Our Heritage

credit to the Ron Blum Collection and Photos of the Past

Our State’s heritage of commercial fishing continues today with southern Australian fish species sourced sustainably by local fishers for the local market.

The marine scalefish fishing industry is not just a story of how fish were and are caught, but also the story of the settlement of our State.

Commercial fishers supplied much of the food needed for the infant colony and fish were our State’s first export; three barrels of salted fish were shipped to Tasmania by the South Australian Company on 26th December 1836. The fishing industry was South Australia’s very first industry.

Our Industry, which has always been based in regional centres of South Australia, was built on the experience of migrants who brought with them centuries’ old fishing skills from countries including, England, Scotland, Italy, Greece, Finland, Denmark, Norway and Sweden.
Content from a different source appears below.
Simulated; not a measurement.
{"film": "amorphous In–Zn oxide (In:Zn = 1:3)", "defect": "one added O", "series": "Added O atoms in amorphous In–Zn oxide (In:Zn = 1:3), from site to site", "method": "Plane-wave PAW DFT in our DFT code, at the one k-point (¼, ¼, ¼) and at the film's own fixed lattice. r²SCAN found the structures, with the middle of a smooth cutoff at 330 eV in the searches and then at 540 eV. HSE06, DD-PBE0 and HISS are single points at those structures, at 510 eV. DD-PBE0 has 1/ε∞ = 0.252 of exact exchange, by the film's calculated ε∞, and HISS is a double range-separated hybrid. An even number of electrons was relaxed without spin, and then tested for a lower magnetic state in r²SCAN, but in the hybrids only at a peroxide's saddles with a narrow gap. \"HSE06, relaxed\" is no single point, but has each structure converged again in HSE06. At each charge DFT relaxed starting structures about the site. Where a first round of those gave a form of the wanted sort, with an even number of electrons, a learned potential proposed more. The lowest form of that sort was taken, which needn't be the lowest in the cell. Where hops were searched, it then settled, step by step, into any lower minimum that it reaches, with its charge kept, over less than 0.2 eV or before any hop. The film wasn't annealed about it. At −2 the added O is an oxide ion like the rest, and is taken to be the one that is left over when all O are matched to the perfect film's sites by the least movement. At 0 two O are bonded, as a peroxide. The first starts lay within about 3.5 Å of the chosen O, and were followed wherever they relaxed to. The charge −1, which has one hole within 4.2 Å of the added O, was searched from their forms. A single hole counts as trapped if two atoms have at least 0.45 of its spin in r²SCAN, by Hirshfeld's moments. r²SCAN tends to spread a hole, and to distort the film too little about it. It may find none where a hybrid would, and the hybrids' single points may bind one too weakly. That, or a missed form, would make the correlation energy U too low. So a hole was also relaxed in HSE06 directly, with the metals pushed back from one O near the defect, and the spin set there. It began from r²SCAN's lowest minimum, or from the form with no hole, and r²SCAN's starts may include its result. In \"HSE06, relaxed\", levels and comparisons between sites take the lower of the two forms, unless that hole went over 4.2 Å away. Where it's over 0.1 eV the lower, those comparisons leave out the other methods' values that involve this charge, as a film's means always do. They leave out those values in every method where HSE06's hole didn't stay at the defect, and r²SCAN's lies over 0.2 eV above one that spread or went elsewhere. A formation energy has the Fermi level at the same method's conduction edge, counts O from ½O₂ at rest, and has Kumagai and Oba's correction for a charge's images. A level (q/q′) is the Fermi level at which those charges' lowest forms tie. Unless they say otherwise, levels are counted from the same method's conduction edge in the perfect cell, with its atoms at rest, so a positive one is in the band. The valence edge is that cell's highest filled level, and a level under it means that the holes would rather be in the band. Two charges' forms may lie at different places, and what is calculated from both then includes the energy of that move. The edges are from a 2×2×2 mesh through Γ. Electrons that spread over more than a quarter of the atoms are the band's, and give no value. Atoms' charges and spins, lengths and harmonic wavenumbers are r²SCAN's, the last with all but the defect's own atoms held. A free energy adds the ideal gases, those atoms' modes and an O₂'s spin states, less the chosen O's three modes for each O of the film that those atoms include or replace, and no other change in the film's vibrations or edges. To see whether the glass itself had relaxed, each of r²SCAN's forms was undone and relaxed, which can miss a gain. A form one hop away wasn't, and may include one. It's the end of a hop that was recorded, and others may end lower. In, Ga and Zn count as bonded to O, F or N within 2.65, 2.35 and 2.5 Å, and to Cl within 0.35 more. Two anions are bonded within 2.1 Å, or 2.3 with Cl. A metal's count of O leaves out an added O₂. Its bond to O is broken or made if it passes that length by 0.15 Å on both sides. Coordinates are in Å from the middle of the defect's anions, or from the O that has most of a lone hole, as are a form's distances to the chosen site and to other forms. The film's change leaves out any atom that is added or taken out, with its bonds.", "film's_making": "The film is modelled by 7 cubic, periodic and stoichiometric cells of 153 atoms, with no surface and no hydrogen of their own. A learned potential cooled each from a melt, at 30 K/ps from 1,900 to 700 K, at no pressure. Most compositions were cooled more slowly, but those like this one then tend to crystallise. 3 more of this film's cells were dropped for beginning to crystallise. r²SCAN relaxed the cells to zero pressure, though a cube keeps a shear stress of about 1 GPa, and aged them: it put a vacancy (neutral, and +2) or a proton at each O, or a hydride beside each metal atom, relaxed, undid that and relaxed again, and kept any form that was over 0.04 eV lower with no O–O or metal–metal bond. A wider search can still find lower ones. A sputtered or ALD film isn't made so, and its structure may differ.", "known_errors": "At 30 sites of ten such defects in three compositions, r²SCAN's search was repeated with up to twice the starts and other random shakes. Of their 55 forms, 51 kept their energy within 0.05 eV. The other four differed by 0.3 to 0.5 eV (20 to 35% of r²SCAN's mean gap), two each way, so a search can miss a lower form. In cells four times as large, relaxed again in r²SCAN at the lower cutoff and with no new search, 55 formation energies moved by 0.13 eV, and 39 levels by 0.12 (root mean squares; both about 9% of that gap). Those of charged added O, of two holes and of two trapped electrons moved by up to 0.5. At the same structures, 16 r²SCAN levels differed in VASP by 0.04 eV, and 47 formation energies by 0.08 (root mean squares; 3 and 6% of that gap). From each method's conduction edge, 27 two-electron levels of added O, and of N, F or Cl in an O's place, lay on average 0.60 eV higher in r²SCAN than in the RPA with G₀W₀'s edge, and 0.42 higher in HSE06 (20 and 14% of G₀W₀'s gap). DD-PBE0's and HISS's differed from the RPA's by 2 and 4% of it (root mean squares).", "lab_check": "No energy or level of this defect in an amorphous film was compared with a measurement, so those and their trends with composition are unchecked. We found no sound measured energy of a peroxide of In, Ga or Zn. In crystals, the enthalpies of making Li₂O₂, SrO₂ and BaO₂ from their metals' oxides and O₂ were compared with measured ones, at 298 K and with r²SCAN's harmonic modes. HSE06's were too high by 0.29 eV for each added O (a root mean square; 49% of their size), which misses our bar of 0.2 eV, DD-PBE0's by 49%, HISS's by 41% and r²SCAN's by 27%. HSE06's changes between metals were off by 17% of the measured changes, within our bar of 50%. HSE06's gap of amorphous InGaZnO₄ is 21% under measured ones, and DD-PBE0's and HISS's are 8 to 9% over.", "cell": {"atoms": "In18 Zn54 O81", "side_Å": 12.27, "film's_density_g/cm³": 6.03}, "site": "cell 2, site 141, an O that was chosen at random, apart from its cell's others", "cell's_gap_eV": {"r²SCAN": 0.87, "HSE06": 1.97, "DD-PBE0": 2.68, "HISS": 2.86, "HSE06, relaxed": 2.02}, "calculated_static_permittivity_in_the_correction": 13.3, "charges": [{"charge": "0", "starting_structures": "48", "it_is": "a peroxide ion", "bonds": ["O–O at 1.489 Å"], "its_anions": [{"atom": "O", "its_metals_(and_how_many_O_each_has)": "Zn at 1.94 Å (5 O), Zn at 2.09 Å (5 O), In at 2.42 Å (6 O)", "Bader_charge_e": -0.72}, {"atom": "O", "its_metals_(and_how_many_O_each_has)": "Zn at 2.01 Å (4 O), In at 2.16 Å (6 O), Zn at 2.50 Å (5 O)", "Bader_charge_e": -0.7}], "from_the_chosen_site_Å": 3.41, "film's_change": {"furthest_move": "Zn by 0.49 Å"}, "atoms_within_3.5_Å_xyz": "O 0.64 0.25 -0.28; O -0.64 -0.25 0.28; Zn 1.49 -1.49 -0.08; Zn -0.63 0.57 2.12; In -2.11 0.33 -1.20; Zn 2.11 1.14 0.92; O -0.93 2.31 -0.93; O -0.64 0.35 -2.79; In 0.78 1.83 -2.10; O 0.59 -2.58 -1.37; O 1.23 0.80 2.66; O 1.02 -2.52 1.58; Zn 0.30 -1.29 -2.88; O 2.44 2.04 -0.80; O 3.10 -0.70 0.82; O -1.32 2.38 2.00; O -3.35 0.24 0.62; Zn -0.32 -3.38 0.35", "its_own_atoms'_wavenumbers_cm⁻¹": [851, 510, 462, 348, 301, 240], "formation_energy_eV": {"r²SCAN": 0.71, "HSE06": 0.9, "DD-PBE0": 0.89, "HISS": 0.79, "HSE06, relaxed": 0.89}, "to_add_for_a_free_energy_eV": {"against": "0.2 bar of O₂", "100 °C": 0.38, "250 °C": 0.53, "400 °C": 0.67}}, {"charge": "−1", "starting_structures": "7", "its_anions": [{"atom": "O", "its_metals_(and_how_many_O_each_has)": "Zn at 1.96 Å (5 O), Zn at 1.98 Å (5 O), In at 2.19 Å (6 O)", "Bader_charge_e": -0.94, "spin": 0.55}], "atoms_with_at_least_0.1_of_the_hole's_spin": [{"atom": "O", "its_metals_(and_how_many_O_each_has)": "Zn at 1.96 Å (5 O), Zn at 1.98 Å (5 O), In at 2.19 Å (6 O)", "Bader_charge_e": -0.94, "spin": 0.55, "is_the_defect's_own_atom": true}, {"atom": "O", "its_metals_(and_how_many_O_each_has)": "Zn at 1.86 Å (4 O), Zn at 1.89 Å (4 O), In at 2.12 Å (5 O)", "Bader_charge_e": -1.12, "spin": 0.26, "from_the_first_Å": 2.28, "is_the_defect's_own_atom": false}], "from_the_chosen_site_Å": 5.45, "film's_change": {"furthest_move": "Zn by 0.38 Å", "bonds_made": "1 Zn–O"}, "atoms_within_3.5_Å_xyz": "O 0.00 0.00 0.00; Zn -1.22 -1.00 -1.17; Zn -0.54 -0.95 1.65; In -0.70 2.02 -0.47; O 2.06 -0.52 -0.83; O -2.28 0.64 -1.18; O -1.10 -2.46 0.40; O 0.81 2.40 1.01; Zn 2.33 -1.09 0.96; O 1.37 -0.37 2.54; O -2.23 -0.09 2.00; O 0.13 -0.97 -2.84; Zn 0.55 1.49 2.66; O 0.06 2.29 -2.43; Zn 2.99 0.98 -1.44; Zn 0.83 0.75 -3.30", "formation_energy_eV": {"r²SCAN": 0.49, "HSE06": 0.79, "DD-PBE0": 0.47, "HISS": 0.29, "HSE06, relaxed": 0.75}, "of_which_the_images'_correction_in_r²SCAN_eV": 0.1, "the_hole_as_it_relaxed_in_HSE06_directly,_with_that_method's_lengths_and_spins": {"its_anions": [{"atom": "O", "its_metals_(and_how_many_O_each_has)": "Zn at 1.98 Å (5 O), Zn at 2.01 Å (5 O), In at 2.19 Å (6 O)", "spin": 0.64}], "atoms_with_at_least_0.1_of_the_hole's_spin": [{"atom": "O", "its_metals_(and_how_many_O_each_has)": "Zn at 1.98 Å (5 O), Zn at 2.01 Å (5 O), In at 2.19 Å (6 O)", "spin": 0.64, "is_the_defect's_own_atom": true}, {"atom": "O", "its_metals_(and_how_many_O_each_has)": "Zn at 1.87 Å (4 O), Zn at 1.90 Å (4 O), In at 2.11 Å (5 O)", "spin": 0.24, "from_the_first_Å": 2.23, "is_the_defect's_own_atom": false}], "from_the_chosen_site_Å": 5.47, "from_the_other_charges'_forms_Å": {"0": 2.3, "−2": 0.2}, "film's_change": {"furthest_move": "Zn by 0.36 Å"}, "formation_energy_eV": {"HSE06, relaxed": 0.75}}}, {"charge": "−2", "starting_structures": "39", "it_is": "an oxide ion", "its_anions": [{"atom": "O", "its_metals_(and_how_many_O_each_has)": "Zn at 1.95 Å (5 O), Zn at 2.00 Å (5 O), Zn at 2.13 Å (5 O), In at 2.19 Å (6 O)", "Bader_charge_e": -1.28}], "from_the_chosen_site_Å": 5.55, "film's_change": {"furthest_move": "O by 0.90 Å", "move_over_0.5_Å": "1 O", "bonds_made": "1 In–O and 1 Zn–O"}, "atoms_within_3.5_Å_xyz": "O 0.00 0.00 0.00; Zn -0.83 -0.86 1.54; Zn -1.26 -0.94 -1.23; Zn 1.85 -0.80 0.70; In -0.78 1.97 -0.53; O 0.69 2.48 0.93; O -1.30 -2.43 0.27; O 1.19 -0.26 2.51; O -2.38 0.68 -1.28; O 2.48 -0.65 -1.13; Zn 0.39 1.58 2.58; O 0.02 -0.89 -2.92; O -2.54 -0.08 1.95; O -0.08 2.33 -2.52; Zn 2.87 1.10 -1.61", "its_own_atoms'_wavenumbers_cm⁻¹": [477, 450, 375], "highest_filled_Kohn–Sham_level,_where_it's_over_the_valence_edge_and_lies_at_the_defect,_from_the_conduction_edge_eV": {"r²SCAN": -0.36, "HSE06": -1.44, "DD-PBE0": -2.15, "HISS": -2.33, "HSE06, relaxed": -1.5}, "formation_energy_eV": {"r²SCAN": 0.23, "HSE06": 0.19, "DD-PBE0": -0.45, "HISS": -0.77, "HSE06, relaxed": 0.14}, "of_which_the_images'_correction_in_r²SCAN_eV": 0.41, "to_add_for_a_free_energy_eV": {"against": "0.2 bar of O₂", "100 °C": 0.39, "250 °C": 0.54, "400 °C": 0.69}}], "between_the_charges'_forms_in_r²SCAN_Å": {"0 and −1": 2.3, "0 and −2": 2.3, "−1 and −2": 0.2}, "levels_from_the_conduction_edge_eV": {"(0/−2)": {"r²SCAN": -0.24, "HSE06": -0.35, "DD-PBE0": -0.67, "HISS": -0.78, "HSE06, relaxed": -0.38}, "(0/−1)": {"r²SCAN": -0.23, "HSE06": -0.11, "DD-PBE0": -0.42, "HISS": -0.5, "HSE06, relaxed": -0.13}, "(−1/−2)": {"r²SCAN": -0.26, "HSE06": -0.6, "DD-PBE0": -0.91, "HISS": -1.06, "HSE06, relaxed": -0.62}}, "those_levels_over_the_valence_edge_eV": {"(0/−2)": {"r²SCAN": 0.63, "HSE06": 1.62, "DD-PBE0": 2.01, "HISS": 2.08, "HSE06, relaxed": 1.64}, "(0/−1)": {"r²SCAN": 0.64, "HSE06": 1.86, "DD-PBE0": 2.26, "HISS": 2.36, "HSE06, relaxed": 1.89}, "(−1/−2)": {"r²SCAN": 0.61, "HSE06": 1.38, "DD-PBE0": 1.77, "HISS": 1.8, "HSE06, relaxed": 1.4}}, "correlation_energy_U,_the_second_electron's_level_less_the_first's_eV": {"r²SCAN": -0.03, "HSE06": -0.49, "DD-PBE0": -0.49, "HISS": -0.56, "HSE06, relaxed": -0.48}, "stablest_of_these_charges_at_the_conduction_edge,_before_any_hop": {"r²SCAN": "−2", "HSE06": "−2", "DD-PBE0": "−2", "HISS": "−2", "HSE06, relaxed": "−2"}, "those_methods_agree_on_it": true, "note_on_the_runs": "A run of rough relaxations has up to four, with the time of all and the steps of the longest.", "run_times": ["rough r²SCAN relaxations of a search, in our DFT code, 34 runs (153 to 154 atoms): 68 to 1,244 s each on 4 vCPUs (AMD EPYC, Intel Xeon).", "relaxations with a learned potential, and not DFT, 2 runs (154 atoms): 6 to 7 s each on one shared H100.", "r²SCAN relaxation and single point, in our DFT code, 4 runs (153 to 154 atoms): 144 to 423 s each on 8 vCPUs (AMD EPYC, Intel Xeon).", "single points in HSE06, DD-PBE0, HISS, with the search for lower states, in our DFT code, 3 runs (154 atoms): 68 to 110 s each on one H100.", "HSE06 relaxation and single point, in our DFT code, 4 runs (154 atoms): 23 to 55 s each on one H100.", "r²SCAN force constants by finite differences, in our DFT code, 3 runs (153 to 154 atoms): 155 to 316 s each on 8 vCPUs (AMD EPYC).", "the molecule O₂ in each method, in our DFT code (2 atoms): 72 s on one H200.", "rough r²SCAN relaxations of a search, in our DFT code (153 atoms): 42 s on 8 vCPUs (AMD EPYC).", "r²SCAN relaxation and single point, in our DFT code (153 atoms): 11 s on one H200.", "single points in HSE06, DD-PBE0, HISS, with the search for lower states, in our DFT code (153 atoms): 33 s on one H200.", "HSE06 relaxation and single point, in our DFT code (153 atoms): 19 s on one H200.", "single points in r²SCAN, HSE06, DD-PBE0, HISS, with the search for lower states, in our DFT code (153 atoms): 89 s on one H200.", "single points in HSE06, with the search for lower states, in our DFT code (153 atoms): 28 s on one H200."]}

Our fishers’ stories are indicative of a love and respect for the sea and its fish species, often based on knowledge and experience handed down from great-great and great-grandfather, to grandfather, to son, to grandson.

Key to our fishers’ work are their wives and partners, many of whom have taken responsibility for the onshore business side of their enterprise.

Our Industry remains small scale, comprising individuals and families working from small boats and continuing the traditions their forebears introduced to South Australia generations ago.  In testament to their custodianship and care for fish stocks, today we are eating the same fish species as our ancestors 186 years ago.